Friday, July 3, 2009

What Happens in Wisconsin...

Chicago was lovely. We had an energetic crowd, partially influenced by an injection of high-school-drama enthusiasm, which I remember from my days of old. The night ended with a lovely hummus plate I shared with a music journalist whose real name is Amber Valentine, who like myself, is in the music industry as a quick-path to fiction fame. I'd like to think we had good conversations with the few words we were able to get out intermittently under the loud jazz-funk band playing twenty feet away. Amber was allergic to wheat so I got to eat all the pita.

We received a text a day or two before Chicago asking us to play an outdoors park show in Madison Wisconsin. When you think of outdoors park shows, you generally tend to think about a large outdoors stage, a festive summer atmosphere, maybe even a couple of pretzel stands on the side. Or slush. This is what a summer, outdoors music concert tends to be.

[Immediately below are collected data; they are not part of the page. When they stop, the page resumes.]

## Li2Pd (P6/mmm), structure optimized with r2SCAN
LAK + Boltzmann transport with a constant mean free path results
remark: the same calculation in r2SCAN missed its lab check; the lattice has imaginary phonons at 295 K in one or more functionals; so anisotropic that a polycrystal's value can lie far from the mean
apparent carrier density from the size of the mean Hall coefficient at 295 K: 2.93 ×10²² cm⁻³
Hall mobility at 295 K per nm of mean free path: 1.70 cm²/(V s)

## Hf5CuPb3 (P63/mcm), r2SCAN structure
r2SCAN + Boltzmann transport with a constant mean free path results
remark: this method missed its lab check; may not be converged; the bands' parts of the mean Hall coefficient nearly cancel, so unequal scattering could change even its sign; so anisotropic that a polycrystal's value can lie far from the mean
apparent carrier density from the size of the mean Hall coefficient at 295 K: 12.3 ×10²² cm⁻³
Hall mobility at 295 K per nm of mean free path: 0.263 cm²/(V s)

## Ta2AlC MAX phase (P63/mmc), r2SCAN structure
r2SCAN + Boltzmann transport with a constant mean free path results
remark: this method missed its lab check; so anisotropic that a polycrystal's value can lie far from the mean
apparent carrier density from the size of the mean Hall coefficient at 295 K: 2.04 ×10²² cm⁻³
Hall mobility at 295 K per nm of mean free path: 2.22 cm²/(V s)

## ZrNiSi (Pnma), r2SCAN structure, axes b < a < c
r2SCAN + spin-orbit coupling + Boltzmann transport with a constant mean free path results
remark: the same calculation in r2SCAN missed its lab check
apparent carrier density from the size of the mean Hall coefficient at 295 K: 0.333 ×10²² cm⁻³
Hall mobility at 295 K per nm of mean free path: 2.02 cm²/(V s)

## CaSi2 (I4_1/amd), structure optimized with r2SCAN
PBEsol + Boltzmann transport with a constant mean free path results
remark: the same calculation in r2SCAN missed its lab check
apparent carrier density from the size of the mean Hall coefficient at 295 K: 6.33 ×10²² cm⁻³
Hall mobility at 295 K per nm of mean free path: 0.467 cm²/(V s)

## Ga3Nb (I4/mmm), structure optimized with r2SCAN
r2SCAN + Boltzmann transport with a constant mean free path results
remark: this method missed its lab check; the bands' parts of the mean Hall coefficient nearly cancel, so unequal scattering could change even its sign
apparent carrier density from the size of the mean Hall coefficient at 295 K: 1.51 ×10²² cm⁻³
Hall mobility at 295 K per nm of mean free path: 0.774 cm²/(V s)

## B2LuRh3 (P6/mmm), structure optimized with r2SCAN
LAK + Boltzmann transport with a constant mean free path results
remark: the same calculation in r2SCAN missed its lab check; may not be converged; so anisotropic that a polycrystal's value can lie far from the mean
apparent carrier density from the size of the mean Hall coefficient at 295 K: 3.10 ×10²² cm⁻³
Hall mobility at 295 K per nm of mean free path: 1.60 cm²/(V s)

## CaCu5-type Cu5Y, structure optimized with r2SCAN
PBEsol + Boltzmann transport with a constant mean free path results
remark: the same calculation in r2SCAN missed its lab check; so anisotropic that a polycrystal's value can lie far from the mean
apparent carrier density from the size of the mean Hall coefficient at 295 K: 4.08 ×10²² cm⁻³
Hall mobility at 295 K per nm of mean free path: 1.59 cm²/(V s)

## B2 ScRh (Pm-3m), r2SCAN structure
r2SCAN + spin-orbit coupling + Boltzmann transport with a constant mean free path results
remark: the same calculation in r2SCAN missed its lab check
apparent carrier density from the size of the mean Hall coefficient at 295 K: 3.87 ×10²² cm⁻³
Hall mobility at 295 K per nm of mean free path: 0.898 cm²/(V s)

## Pt2Al3 (P-3m1), r2SCAN structure
r2SCAN + spin-orbit coupling + Boltzmann transport with a constant mean free path results
remark: the same calculation in r2SCAN missed its lab check
apparent carrier density from the size of the mean Hall coefficient at 295 K: 1.41 ×10²² cm⁻³
Hall mobility at 295 K per nm of mean free path: 2.49 cm²/(V s)

## BaPtSb (P-6m2), structure optimized with r2SCAN
LAK + Boltzmann transport with a constant mean free path results
remark: the same calculation in r2SCAN missed its lab check; without dispersion, so weakly bound layers or chains may lie too far apart; so anisotropic that a polycrystal's value can lie far from the mean
apparent carrier density from the size of the mean Hall coefficient at 295 K: 0.933 ×10²² cm⁻³
Hall mobility at 295 K per nm of mean free path: 3.67 cm²/(V s)

## GaHfPt (P-62c), structure optimized with r2SCAN
HSE06 + Boltzmann transport with a constant mean free path results
remark: the same calculation in r2SCAN missed its lab check; so anisotropic that a polycrystal's value can lie far from the mean
apparent carrier density from the size of the mean Hall coefficient at 295 K: 0.504 ×10²² cm⁻³
Hall mobility at 295 K per nm of mean free path: 2.66 cm²/(V s)

## half-Heusler InLiSn, structure optimized with r2SCAN
LAK + Boltzmann transport with a constant mean free path results
remark: the same calculation in r2SCAN missed its lab check; its Fermi surface is small, so slight doping could change this greatly
apparent carrier density from the size of the mean Hall coefficient at 295 K: 0.0328 ×10²² cm⁻³
Hall mobility at 295 K per nm of mean free path: 3.12 cm²/(V s)

## CuLi2Sn (F-43m), structure optimized with r2SCAN
HSE06 + Boltzmann transport with a constant mean free path results
remark: the same calculation in r2SCAN missed its lab check
apparent carrier density from the size of the mean Hall coefficient at 295 K: 2.89 ×10²² cm⁻³
Hall mobility at 295 K per nm of mean free path: 1.93 cm²/(V s)

## GeILa (P-3m1), structure optimized with r2SCAN
PBEsol + Boltzmann transport with a constant mean free path results
remark: the same calculation in r2SCAN missed its lab check; without dispersion, so weakly bound layers or chains may lie too far apart; so anisotropic that a polycrystal's value can lie far from the mean; numerically unsure, as it hardly conducts in one direction
apparent carrier density from the size of the mean Hall coefficient at 295 K: 0.274 ×10²² cm⁻³

## Au5Sr (P6/mmm), structure optimized with r2SCAN
HSE06 + Boltzmann transport with a constant mean free path results
remark: the same calculation in r2SCAN missed its lab check
apparent carrier density from the size of the mean Hall coefficient at 295 K: 2.01 ×10²² cm⁻³
Hall mobility at 295 K per nm of mean free path: 2.38 cm²/(V s)

## anti-CdI2-type Ti2O (P-3m1), r2SCAN structure
PBEsol + Boltzmann transport with a constant mean free path results
remark: the same calculation in r2SCAN missed its lab check
apparent carrier density from the size of the mean Hall coefficient at 295 K: 2.30 ×10²² cm⁻³
Hall mobility at 295 K per nm of mean free path: 1.68 cm²/(V s)

## In4Sr (I4/mmm), structure optimized with r2SCAN
PBEsol + Boltzmann transport with a constant mean free path results
remark: the same calculation in r2SCAN missed its lab check; so anisotropic that a polycrystal's value can lie far from the mean
apparent carrier density from the size of the mean Hall coefficient at 295 K: 3.07 ×10²² cm⁻³
Hall mobility at 295 K per nm of mean free path: 0.750 cm²/(V s)

## ThCr2Si2-type SrPd2Sb2 (I4/mmm), r2SCAN structure
LAK + Boltzmann transport with a constant mean free path results
remark: the same calculation in r2SCAN missed its lab check
apparent carrier density from the size of the mean Hall coefficient at 295 K: 14.9 ×10²² cm⁻³
Hall mobility at 295 K per nm of mean free path: 0.272 cm²/(V s)

## AlAu2Zr3 (Fd-3m), structure optimized with r2SCAN
r2SCAN + Boltzmann transport with a constant mean free path results
remark: this method missed its lab check; the bands' parts of the mean Hall coefficient nearly cancel, so unequal scattering could change even its sign
apparent carrier density from the size of the mean Hall coefficient at 295 K: 1.18 ×10²² cm⁻³
Hall mobility at 295 K per nm of mean free path: 1.77 cm²/(V s)

## AlCLa3 (Pm-3m), structure optimized with r2SCAN
r2SCAN + spin-orbit coupling + Boltzmann transport with a constant mean free path results
remark: the same calculation in r2SCAN missed its lab check
apparent carrier density from the size of the mean Hall coefficient at 295 K: 0.956 ×10²² cm⁻³
Hall mobility at 295 K per nm of mean free path: 1.77 cm²/(V s)

## V5Si3 (I4/mcm), r2SCAN structure
HSE06 + Boltzmann transport with a constant mean free path results
remark: the same calculation in r2SCAN missed its lab check; the mean Hall coefficient's sign depends on the scattering that is assumed
apparent carrier density from the size of the mean Hall coefficient at 295 K: 1.22 ×10²² cm⁻³
Hall mobility at 295 K per nm of mean free path: 1.55 cm²/(V s)

## AsNiPd (P-62m), structure optimized with r2SCAN
PBEsol + Boltzmann transport with a constant mean free path results
remark: the same calculation in r2SCAN missed its lab check
apparent carrier density from the size of the mean Hall coefficient at 295 K: 10.9 ×10²² cm⁻³
Hall mobility at 295 K per nm of mean free path: 0.455 cm²/(V s)

## B2Lu3Ni7 (P6_3/mmc), structure optimized with r2SCAN
r2SCAN + spin-orbit coupling + Boltzmann transport with a constant mean free path results
remark: the same calculation in r2SCAN missed its lab check
apparent carrier density from the size of the mean Hall coefficient at 295 K: 2.52 ×10²² cm⁻³
Hall mobility at 295 K per nm of mean free path: 1.33 cm²/(V s)

## Pb5Rh4 (Fmmm), r2SCAN-relaxed structure, a < b < c
LAK + Boltzmann transport with a constant mean free path results
remark: the same calculation in r2SCAN missed its lab check
apparent carrier density from the size of the mean Hall coefficient at 295 K: 2.08 ×10²² cm⁻³
Hall mobility at 295 K per nm of mean free path: 1.12 cm²/(V s)

## B2GaRh5Sc2 (P4/mbm), structure optimized with r2SCAN
PBEsol + Boltzmann transport with a constant mean free path results
remark: the same calculation in r2SCAN missed its lab check; so anisotropic that a polycrystal's value can lie far from the mean
apparent carrier density from the size of the mean Hall coefficient at 295 K: 0.478 ×10²² cm⁻³
Hall mobility at 295 K per nm of mean free path: 4.56 cm²/(V s)

## In4Li5 (P-3m1), structure optimized with r2SCAN
HSE06 + Boltzmann transport with a constant mean free path results
remark: the same calculation in r2SCAN missed its lab check
apparent carrier density from the size of the mean Hall coefficient at 295 K: 0.804 ×10²² cm⁻³
Hall mobility at 295 K per nm of mean free path: 3.17 cm²/(V s)

## B4MgOs3 (Cmcm), geometry optimized at the r²SCAN level, axis convention a < c < b
r2SCAN + spin-orbit coupling + Boltzmann transport with a constant mean free path results
remark: the same calculation in r2SCAN missed its lab check; so anisotropic that a polycrystal's value can lie far from the mean
apparent carrier density from the size of the mean Hall coefficient at 295 K: 11.7 ×10²² cm⁻³
Hall mobility at 295 K per nm of mean free path: 0.300 cm²/(V s)

## NiP2Zr (P4/nmm), structure optimized with r2SCAN
PBEsol + Boltzmann transport with a constant mean free path results
remark: the same calculation in r2SCAN missed its lab check; so anisotropic that a polycrystal's value can lie far from the mean
apparent carrier density from the size of the mean Hall coefficient at 295 K: 3.42 ×10²² cm⁻³
Hall mobility at 295 K per nm of mean free path: 0.914 cm²/(V s)

## Al2CuIr (Cmme), geometry optimized at the r²SCAN level, axis convention a < c < b
PBEsol + Boltzmann transport with a constant mean free path results
remark: the same calculation in r2SCAN missed its lab check; so anisotropic that a polycrystal's value can lie far from the mean
apparent carrier density from the size of the mean Hall coefficient at 295 K: 1.10 ×10²² cm⁻³
Hall mobility at 295 K per nm of mean free path: 0.828 cm²/(V s)

## koutekite (As2Cu5), r2SCAN cell and atomic positions, with b > a > c
r2SCAN + Boltzmann transport with a constant mean free path results
remark: this method missed its lab check; the bands' parts of the mean Hall coefficient nearly cancel, so unequal scattering could change even its sign
apparent carrier density from the size of the mean Hall coefficient at 295 K: 6.01 ×10²² cm⁻³
Hall mobility at 295 K per nm of mean free path: 0.743 cm²/(V s)

## Al4La (I4/mmm), structure optimized with r2SCAN
r2SCAN + spin-orbit coupling + Boltzmann transport with a constant mean free path results
remark: the same calculation in r2SCAN missed its lab check
apparent carrier density from the size of the mean Hall coefficient at 295 K: 2.16 ×10²² cm⁻³
Hall mobility at 295 K per nm of mean free path: 2.16 cm²/(V s)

When we arrived, we saw a small sports shack on a tiny strip of grass barely passable to be labeled a park. The audience members, barring the 3 people suntanning and a few children on the playground, were the infrequent kayak renters.

Being the professional musicians that we are, we say hey, we may as well play. Which would have been a possibility had the 20-year-old sound system not shat the bed one song into our set. As luck would have it, a few nightmare of you fans showed up expecting an actual show. With no sound system you have no vocals. No vocals mean no songs. What do you do with 8 musicians, no sound system, and no songs? a 40 minute, alcohol-laced spacejam.

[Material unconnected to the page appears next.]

When a Zn atom (bonded to 5 O; to 3 O without the defect; 2.60 Å from the defect) at interstitial H (charge +1; as a hydroxyl; nearest metals Ga at 2.3 Å, Zn at 2.6 Å, Zn at 2.9 Å, Zn at 3.6 Å and Zn at 3.6 Å) in a-InGaZnO4 (low density, 5.53 g/cc) is calculated with r²SCAN (remark: not checked against measurements; a learned potential made the glass; includes a lasting rearrangement of the glass; without the cell's charged background, about 0.2 eV higher per unit of positive charge; with the core hole its sign may differ), the initial-state Zn 1s binding-energy shift (relative to its element's mean in the defect-free film) is 0.00 eV and the initial-state Zn 1s binding-energy shift (relative to the same atom without the defect) is -0.07 eV.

What occurred was something I like to refer to, in memory, as Plushmare of Goo. A completely improvised atonal series of melodies being sprayed around rather haphazardly. Apparently, two people asked for CDs and the name of our band. Absurdity works over time.

The next stop on our trip was Omaha Nebraska. We came and went and everything fell where it was, as far as Omaha is concerned. We did meet a very nice young vegan lady who gave our tour manager, Skippy, a vegan cookie in Lawrence Kansas. Skippy is also a vegan, and on a trans-continental trip through the united states, a task of being such becomes quite complicated, making this small genuine gesture of cookie-giving a beautiful notion of human kindness.

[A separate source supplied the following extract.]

First-principles data

With B3LYP-D4/C-PCM with no outer waters, we obtain for C7H6O3 in water (singlet, protonated at carboxyl O and phenolic O; ligand, in any protonation state: salicylate) a highest harmonic wavenumber of 3703 cm-1. Calculations on aqueous-phase [Cu(HO2)(H2O)4]+ (square pyramidal, doublet, ligand bound by 1 O, protonated at O; ligand, in any protonation state: peroxide) with B3LYP-D4/C-PCM with no outer waters yield a highest harmonic wavenumber of 3836 cm-1. With B3LYP-D4/C-PCM with no outer waters, we obtain for the aqueous [SbOF2(OH)3]²⁻ ion (octahedral, spin multiplicity 1) a highest harmonic wavenumber of 3782 cm-1. Calculations on [Cu(CN)4]³⁻(aq) (tetrahedral, singlet, ligand bound by 4 C; ligand, in any protonation state: cyanide) with B3LYP-D4/C-PCM with no outer waters yield a highest harmonic wavenumber of 2182 cm-1. Calculations on [WF6(OH)]⁻(aq) (capped octahedral, singlet) with B3LYP-D4/C-PCM with no outer waters yield a highest harmonic wavenumber of 3740 cm-1. Calculations on aqueous-phase [Cr(HO2)(H2O)5]2+ (octahedral, quartet, ligand bound by 1 O, protonated at O; ligand, in any protonation state: peroxide) with B3LYP-D4/C-PCM with no outer waters yield a highest harmonic wavenumber of 3800 cm-1. With B3LYP-D4/C-PCM with no outer waters, we obtain for the aqueous [MoOF5(OH)]²⁻ ion (pentagonal-bipyramidal geometry, singlet state) a highest harmonic wavenumber of 3755 cm-1. Calculations on [MnCl4(H2O)2]⁻(aq) (octahedral, S = 2) with B3LYP-D4/C-PCM with no outer waters yield a highest harmonic wavenumber of 3830 cm-1.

Speaking of Lawrence Kansas, we have come to the conclusion that we really do like Kansas. But something horrible happened. We needed to pull an all nighter from Lawrence to get to Denver at 8:30 am the next day for a radio promo spot. That was hellish enough, as a concept, without the need to add an extra serendipitous fuck hole in our left tire. Thanks to an awesome dude, we were on the road sooner than AAA got there, and made it to Denver with one minute to spare.

while that was happening, we found out we co-won the Deli Magazine's artist of the month with the band, the Narrative. Congrats to us.

Sign the frog.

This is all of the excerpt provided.